Since this question seems to have attracted some interest, I will post my own answer (which is a proof of the statement in the comments by Anton).

If $u : M \to \mathbb{R}$ is a $C^2$ solution of the Eikonal equation $$ \| \nabla u\| = 1, $$ then $\mathrm{Hess}(u)$, which a priori is only continuous, is smooth along integral lines of $\nabla u$ (and analytic, in the Euclidean case).

The proof boils down to show that the Riccati equation for $\mathrm{Hess}(u)$ holds true in the distributional sense (any "simpler" proof is welcome).
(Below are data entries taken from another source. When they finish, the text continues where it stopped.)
Relaxed structures: Mo2Re2ZnAl

Biaxial strain was applied to Mo2Re2ZnAl in the (100) plane. Positive strain is tensile. Indices refer to the conventional cell of the ordered crystal (Cm). The atoms and the rest of the lattice relaxed, so that the only stress is the imposed one.

Mo2Re2ZnAl (Cm), +1.2% biaxial strain in the (100) plane, relaxed in PBEsol (VASP):
{"group": "Cm", "cell": {"a": 9.361, "b": 3.163, "c": 6.349, "beta": 109.85}, "sites": [["Al", "2a", 0, 0, 0.9965], ["Mo", "2a", 0.1769, 0.5, 0.3383], ["Mo", "2a", 0.3256, 0, 0.1612], ["Re", "2a", 0.1712, 0.5, 0.8351], ["Re", "2a", 0.3268, 0, 0.6675], ["Zn", "2a", 0.4995, 0.5, 0.5012]]}

Mo2Re2ZnAl (Cm), +2.4% biaxial strain in the (100) plane, relaxed in PBEsol (VASP):
{"group": "Cm", "cell": {"a": 9.266, "b": 3.2, "c": 6.425, "beta": 110.33}, "sites": [["Al", "2a", 0.4999, 0.5, 0.9961], ["Mo", "2a", 0.1766, 0.5, 0.3381], ["Mo", "2a", 0.3259, 0, 0.1613], ["Re", "2a", 0.1712, 0.5, 0.8351], ["Re", "2a", 0.3267, 0, 0.6676], ["Zn", "2a", 0.4996, 0.5, 0.5018]]}

Mo2Re2ZnAl (Cm), +3.6% biaxial strain in the (100) plane, relaxed in PBEsol (VASP):
{"group": "Cm", "cell": {"a": 9.179, "b": 3.238, "c": 6.5, "beta": 110.79}, "sites": [["Al", "2a", 0.4999, 0.5, 0.9956], ["Mo", "2a", 0.1762, 0.5, 0.3381], ["Mo", "2a", 0.3263, 0, 0.1614], ["Re", "2a", 0.1712, 0.5, 0.835], ["Re", "2a", 0.3267, 0, 0.6676], ["Zn", "2a", 0.4997, 0.5, 0.5023]]}

Mo2Re2ZnAl (Cm), +3.6% biaxial strain in the (100) plane, other dimensions held, relaxed in PBEsol (VASP):
{"group": "Cm", "cell": {"a": 9.503, "b": 3.238, "c": 6.5, "beta": 110.01}, "sites": [["Al", "2a", 0.0002, 0, 0.9948], ["Mo", "2a", 0.179, 0.5, 0.3396], ["Mo", "2a", 0.3236, 0, 0.1597], ["Re", "2a", 0.1739, 0.5, 0.8366], ["Re", "2a", 0.3241, 0, 0.6664], ["Zn", "2a", 0.4993, 0.5, 0.5028]]}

Assume $M = \mathbb{R}^n$. The eikonal equation is (sum over repeated indices is assumed) $$(\partial_i u) (\partial_i u) = 1.$$

Its first derivative gives $$(\partial_{ij} u) (\partial_i u) = 0.$$

We can indeed differentiate again, but not use Leibnitz since $\partial_{ij} u$ might not be differentiable. Nevertheless, as distributions we obtain that

$$\partial_k (\partial_i \partial_j u) (\partial_i u)= - (\partial_{k\ell} u)( \partial_{\ell j} u) .$$

(To be precise one must consider $\partial_{i}\partial_j u \in C_c^0(\mathbb{R}^n)^*$ so that its distributional derivative is in $C_c^1(\mathbb{R}^n)^*$, and so the multiplication for $C^1(\mathbb{R}^n)$ functions, such as $\partial_i u$, is well defined). We can interchange the derivatives w.r.t. $k$ and $i$ in the distributional sense (indeed we can do it for test functions in $C^\infty_c(\mathbb{R}^n)$, and then by density also for test functions in $C^1_c(\mathbb{R}^n)$):

$$\partial_i (\partial_k \partial_j u) (\partial_i u) = - (\partial_{k\ell} u)( \partial_{\ell j} u). $$

Since the r.h.s. is continuous, the identity holds also in the strong sense. In particular, the Hessian $H_{kj} := \partial_{k}\partial_j u$ admits derivative in the direction of $v = \nabla u$ and it satisfies the Riccati equation

$$ D_v H = -H^2 .$$

One can compute explicit solutions of this along the integral lines of $v=\nabla u$, and they are analytic.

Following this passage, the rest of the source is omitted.